Hubble reveals galactic drama [image 3]
A galactic brawl. A close encounter with a spiral galaxy. Blue wisps of galaxies. These close-up snapshots of galaxies in the Hubble Ultra Deep Field reveal the drama of galactic life. Here a majestic spiral galaxy is seen - one of the nearest galaxies in the Ultra Deep Field. This galaxy existed about 1 billion years ago, when the cosmos was 13 billion years old. The smallest, reddest galaxies [the red dots] may be among the most distant known, existing when the cosmos was 800 million years old.
The galaxies in this panel were plucked from a harvest of nearly 10 000 galaxies in the Ultra Deep Field, the deepest visible-light image of the cosmos.
The Ultra Deep Field observations, taken by the Advanced Camera for Surveys, represent a narrow, 'deep' view of the cosmos. Peering into the Ultra Deep Field is like looking through a 2.5 metre-long soda straw.
In ground-based images, the patch of sky in which the galaxies reside (just one-tenth the diameter of the full Moon) is largely empty.

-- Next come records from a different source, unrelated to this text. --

{"compound": "Rb₂Y₂Te₃Se", "space_group": "P3m1", "method": "r2SCAN+rVV10", "mean electron mass [electron masses]": 0.54}
{"compound": "BaIn(BO₃)F₂", "space_group": "P6₃/m", "method": "r²SCAN", "mean electron mass [electron masses]": 0.52}
{"compound": "LiHCl₂", "space_group": "Cm", "method": "r2SCAN+rVV10", "mean electron mass [electron masses]": 0.49}
{"compound": "NH₄NO₃", "space_group": "P4̄2₁m", "method": "r2SCAN+rVV10", "mean electron mass [electron masses]": 2.40}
Crystal  Case  Functional  Remark  Result
slab model of the tetragonal HfO2 (001) surface (P42/nmc, free-standing, 2 cation layers)  3.6 × 3.6 × 5.2 Å cell setting, bare surfaces, lateral lattice parameters relaxed under symmetry constraints, areas from the unrelaxed slab  HSE06 on r2SCAN+rVV10 geometries  not checked against measurements; keeps its phase only while its symmetry is held  surface energy (mean of both faces) 0.59 J m⁻²; relative energy with the bulk monoclinic (P21/c) phase set to zero 625.8 meV per cation; absolute difference in E_vac between the top and bottom surfaces 0.00 eV
a free-standing (011) film of 7 cation layers cut from non-polar orthorhombic (Pbcn) Hf0.5Zr0.5O2  indexed on a 4.9 × 5.7 × 5.2 Å cell, Hf and Zr in alternate planes, bare  r2SCAN+rVV10  not checked against measurements  surface energy (mean of both faces) 1.93 J m⁻²; relative energy with the bulk monoclinic (P21/c) phase set to zero 790.3 meV per cation; bulk energy difference ΔE, parent phase minus monoclinic (P21/c) phase 131.9 meV per cation; absolute difference in E_vac between the top and bottom surfaces 0.25 eV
| Formula | Space group | System | Theory | Remark | Relaxation volume for q = -3, EF at the VBM [Å3] | Relaxation volume ΔV_rel of the -3 charge state, Fermi energy at the conduction band edge [Å3] | Biaxial strain coefficient of the formation energy ((001) plane, tensile strain positive) in charge state -3, Fermi energy at the valence-band maximum [meV/%] | dE_f/dε (uniaxial stress ∥ [100], tensile ε > 0, q = -3, EF = E_VBM) [meV/%] |
|---|---|---|---|---|---|---|---|---|
| alpha-aluminum(III) oxide | R3̄c, no. 167 | vacancy on the Al sublattice, ground-state configuration in each charge state | r²SCAN | not checked against measurements | 6.2 | -17.7 | -335 | -118 |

HSE06 run on hexagonal chromium disilicide finished: calculated electronic band gap = 1.38 eV; vs lab value: band gap = 0.35 eV (C40, thermal gap, resistivity and Hall effect)
r²SCAN run on tetragonal Cs2ScCl5 (space group P4/mmm) (remark: without LO-TO splitting) finished: maximum zone-center phonon frequency (no LO-TO splitting) = 311 cm-1
PET-OMAD-S (machine-learned potential) run on rhombohedral In2Al3N3P2 (space group R3m) finished: formation energy per atom = -0.41 eV/atom
HSE06 run on orthorhombic PbCdSe2 (space group Pmc2_1) finished: calculated electronic band gap = 2.03 eV
r²SCAN run on rhombohedral In3Ga2As4Sb (space group R3m), +1% biaxial strain parallel to (0001) finished: lowest zone-center optical phonon frequency (negative if imaginary) = 30.12 cm-1
rev-vdW-DF2 run on orthorhombic Sr6Cu2AuBi3 (space group Immm) finished: volume = 31.7 Å³ per atom
LDA run on trigonal SrMg2H6 (space group P-31m), -2.25% biaxial strain parallel to (11-20) finished: lowest zone-center optical phonon frequency (negative if imaginary) = -97.76 cm-1
r²SCAN run on orthorhombic RuRh5 (space group Cmmm) finished: theoretical density = 12.46 g/cm3, mean nearest-neighbor separation = 2.663 Å, unit-cell parameter a = 3.792 Å, b-axis length = 11.40 Å, lattice constant c = 3.797 Å, average distance from the Rh site to its 12 nearest neighbors = 2.687 Å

Calculated properties

Calculations on K2NaAlAs2 (space group Ibam) with r²SCAN+rVV10 yield a field gradient Vzz at As of -8.16 10²¹ V/m², an asymmetry η of the gradient at As of 0.04, a quadrupole resonance frequency of ⁷⁵As of 30.7 MHz and a quadrupole coupling of ⁷⁵As of 61.39 MHz.
With r²SCAN+rVV10, we obtain for spinel ZnGa2O4 (space group Fd-3m) a density of 6.23 g/cm³, an energy above competing phases of -60 meV/atom and a cohesive energy of 4.80 eV/atom. Measurements on it find a density of 6.1544 g/cm³.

formula; symmetry; case; observed; functional; remark; result
Bi2 N2 O2 Si1; #164; -; -; DFT (PBEsol); -; "hole effective mass mh* harmonically averaged over directions 1.133 m0; second-order elastic constant C11 124.4 GPa; second-order elastic constant C12 65.81 GPa; second-order elastic constant C13 81.86 GPa; second-order elastic constant C33 193.7 GPa"
Ga2 Se1 Te1; #164; -; -; DFT-LDA; -; hole effective mass mh* harmonically averaged over directions 0.116 m0
Ba1 Pb2 Te3; #164; (0001)-plane biaxial strain: +1%, cell clamped out of plane; -; GLLB-SC; -; hole effective mass mh* harmonically averaged over directions 0.393 m0
Cd1 Cu2 Hf1 Se2 Te2; #42; -; -; r2SCAN meta-GGA; doubtful; hole effective mass mh* harmonically averaged over directions 0.621 m0
C4H3N3; Pc; +4.5% uniaxial strain along [001], other dimensions held; -; HSE06+D3; doubtful; hole effective mass mh* harmonically averaged over directions 6.280 m0
ZnSe; P42/mnm; -0.75% biaxial strain in the (100) plane; unstrained ZnSe (phase not stated): hole mass 0.6 m_e (300 K, zincblende and wurtzite not distinguished); DFT-LDA; -; hole effective mass mh* harmonically averaged over directions 0.300 m0
Ga1 N6 Sc5; #12; (001)-plane biaxial strain: +3%, cell clamped out of plane; -; DFT (PBEsol); -; "hole effective mass mh* harmonically averaged over directions 0.397 m0; mean biaxial stress (tension positive) 14.05 GPa"
Al4B3As7; Imm2; -; -; r2SCAN meta-GGA; -; "hole effective mass mh* harmonically averaged over directions 0.227 m0; modulus of rigidity (Hill average) 64.72 GPa; aggregate Young's modulus Y (VRH) 158.0 GPa; isotropic Poisson ratio (VRH) 0.221; HV (empirical estimate) 9.772 GPa"
Ba2 Cu2 La2 S3 Se3; #6; biaxially strained by +4.5% in the (001) plane; -; r2SCAN meta-GGA; doubtful; hole effective mass mh* harmonically averaged over directions 2.217 m0
B2 Sn1 Te4; #97; -; -; DFT (PBEsol); -; hole effective mass mh* harmonically averaged over directions 0.300 m0
Hg1 S2 Te3 Zn4; #8; -; -; DFT (PBEsol); -; hole effective mass mh* harmonically averaged over directions 0.156 m0
C₁₀H₁₁NTe; #2; under 4 GPa; -; DFT-LDA; doubtful; hole effective mass mh* harmonically averaged over directions 1.698 m0
Br1 Cr1 I2; #63; -; -; HSE06 hybrid DFT; "not the ground state; doubtful"; hole effective mass mh* harmonically averaged over directions 1.399 m0
Ga2 In4 S1 Se5; #156; under 4 GPa; -; rev-vdW-DF2; -; hole effective mass mh* harmonically averaged over directions 0.199 m0
Al8 As4 Ga1 In1 P6; #6; biaxially strained by +1.5% in the (001) plane; -; TASK; -; hole effective mass mh* harmonically averaged over directions 0.332 m0
C₈H₂Cl₄O₄; #12; under 1.5 GPa; -; HSE06+D3; doubtful: two programs disagree under rVV10; hole effective mass mh* harmonically averaged over directions 4.009 m0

With DFT-PBE, we obtain for NbTaNa2O6 (space group R3) (remark: doubtful) an orientationally averaged effective hole mass (harmonic average) of 3.321 m0.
Calculated properties

crystal; symmetry; system; method; remark; result
In3GaP4; P-43m; (001) in-plane biaxial strain of -3%; PET-OMat-S (machine-learned potential); -; "strain-induced change in total energy 13.48 meV per atom; average in-plane stress (tensile positive) -3.013 GPa"
In4GaAl2P7; R3m; +1.5% [11-20] uniaxial strain; DFT-LDA; -; calculated minimum direct energy gap 0.442 eV
NaCuH2Se2; C2; -; r2SCAN meta-GGA; doubtful: it relaxed to a cell whose proportions differ from the given one's by over 8%; minimum optical phonon frequency ω_min at the Γ point (imaginary modes negative) 58.42 cm^-1
GeY2Sb2Te7; P3m1; (0001) in-plane biaxial strain of +1.5%; DFT-LDA; -; calculated bandgap 0.46 eV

At the r²SCAN level, the Cd_Ga defect in GaGe2Na5 (P21/m) (sublattice concentration 1/4) shows an a of 5.609 Å, a b-axis lattice constant of 9.222 Å, a c of 8.298 Å, an average nearest-neighbor distance at the 2-coordinate dopant site of 2.511 Å and a ΔV/V (per-atom volumes) of 1.225 %. At the r²SCAN level, a (110)-oriented CMoTi surface (I41md) (4.5 Å thick film) shows an electronic density of states near the Fermi level (within about 0.2 eV) of 0.591 states/eV per atom. At the HSE06 level, BaF6Rh (R-3m) shows a maximum site-projected spin moment of 0.792 μ_B. At the GGA-PBEsol level, GeNi6Ru2Si3 (Pm) shows an average volume per atom of 11.6 Å^3/atom.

DFT results

compound & system & theory & remark & base-10 logarithm of the unimolecular rate constant from the adsorbed state in s⁻¹ at 250 °C \\
\hline
W (110), bare & reaction HfCp(NMe2)3 → Hf(C5H5)(NMe2)2* + NMe2* (HfCp(NMe2)3 = (cyclopentadienyl)tris(dimethylamido)hafnium) at a full inhibitor layer of butyl(dimethylamino)dimethylsilane (bound by SiMe2(nBu)(NMe2) → SiC8H20N* + ½ H2; 2.0 per nm²), lateral cell area 1.48 nm², under 10 Pa of gas & transition-state theory on optB88-vdW//r2SCAN+rVV10 & not checked against measurements; from a constrained structure, not a true saddle; with estimated vibrations & -36.1 \\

| formula | functional | volume [Å³ per atom] |
|---|---|---|
| L10 PdFe | r2SCAN | 14 |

Within MACE-MPA-0 (machine-learned potential), Ti4CO (P2/m) is found to have a frequency of the lowest Γ-point optical mode (negative values denote imaginary frequencies) of 167.2 cm⁻¹.

Within DFT (PBEsol), Ta₂GaC MAX phase (ε_[11̄00] = +2.4%, uniaxial) is found to have a frequency of the lowest Γ-point optical mode (negative values denote imaginary frequencies) of 63.40 cm⁻¹.

1T-TaSe₂ was studied in rev-vdW-DF2, where its frequency of the lowest Γ-point optical mode (negative values denote imaginary frequencies) equals 150.1 cm⁻¹.

MgSc3O (Pm-3m) was studied in DFT (PBEsol), where its frequency of the lowest Γ-point optical mode (negative values denote imaginary frequencies) equals 200.7 cm⁻¹.

Within DFT (PBEsol), tetragonal LaMo₅ (P4/mmm) is found to have a frequency of the lowest Γ-point optical mode (negative values denote imaginary frequencies) of 63.82 cm⁻¹.

rhombohedral Ta₂V₃Mn (R3̄m) (lattice fixed to that of Zr₂V₃Mn) was studied in r2SCAN meta-GGA, where its frequency of the lowest Γ-point optical mode (negative values denote imaginary frequencies) equals 127.7 cm⁻¹.

Within HSE06+D3, monoclinic ordered AlSCl₀.₅Br₀.₅ (Cm) ((010)-plane biaxial strain: +2.4%, cell clamped out of plane) is found to have a frequency of the lowest Γ-point optical mode (negative values denote imaginary frequencies) of 49.22 cm⁻¹.

orthorhombic RbKCsTiOF₅ (Imm2) was studied in DFT (PBEsol), where its frequency of the lowest Γ-point optical mode (negative values denote imaginary frequencies) equals -64.01 cm⁻¹, its one-third of the trace of the high-frequency dielectric tensor equals 2.259 and its direction-averaged n(0) equals 1.503.

Within r2SCAN meta-GGA, LaCoNiP2 (I-4m2) (+1% biaxial strain in the (001) plane) is found to have a frequency of the lowest Γ-point optical mode (negative values denote imaginary frequencies) of 115.0 cm⁻¹.

Within DFT-LDA, rhombohedral AgGaSe₂ (R3̄m) (lattice fixed to that of AgInSe₂) is found to have a frequency of the lowest Γ-point optical mode (negative values denote imaginary frequencies) of 18.25 cm⁻¹.

Within r²SCAN+D4, tetragonal Au₂AlBSe₄ (I4̄) is found to have a frequency of the lowest Γ-point optical mode (negative values denote imaginary frequencies) of -28.97 cm⁻¹.

Within HSE06 hybrid DFT, hexagonal ZrN (P6̄2m) ((0001)-plane biaxial strain: +2.4%, cell clamped out of plane) is found to have a frequency of the lowest Γ-point optical mode (negative values denote imaginary frequencies) of 107.8 cm⁻¹.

Calculated properties

Cu3Au-type Pt3Cd(111), film thickness 6.9 Å | DFT-PBEsol | workfunction: 5.18 eV
GeSi3O8 (C2/m) | DFT-HSE06 | computed energy band gap: 5.81 eV
InHg, thin film exposing the (11-20) face, approximately 7 Å thick, with Tl on the outermost Hg sites | DFT-PBE | mean NN distance: 3.061 Å | vertical distance between the top and bottom atoms: 5.636 Å | distance from a substituted site to the nearest host atom in the film: 3.124 Å
ordered Sn0.5Si0.5O2 (No. 31) | PBEsol+D3(BJ) | volume per atom: 10.0 Å³/atom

Located in the constellation Fornax, the region is so empty, in fact, that only a handful of stars within the Milky Way galaxy can be seen in the image.
In this image, blue and green correspond to colours that can be seen by the human eye, such as hot, young, blue stars and the glow of Sun-like stars in the disks of galaxies. Red represents near-infrared light, which is invisible to the human eye, such as the red glow of dust-enshrouded galaxies.
The image required 800 exposures taken over the course of 400 Hubble orbits around Earth. The total amount of exposure time was 11.3 days, taken between 24 September 2003 and 16 January 2004.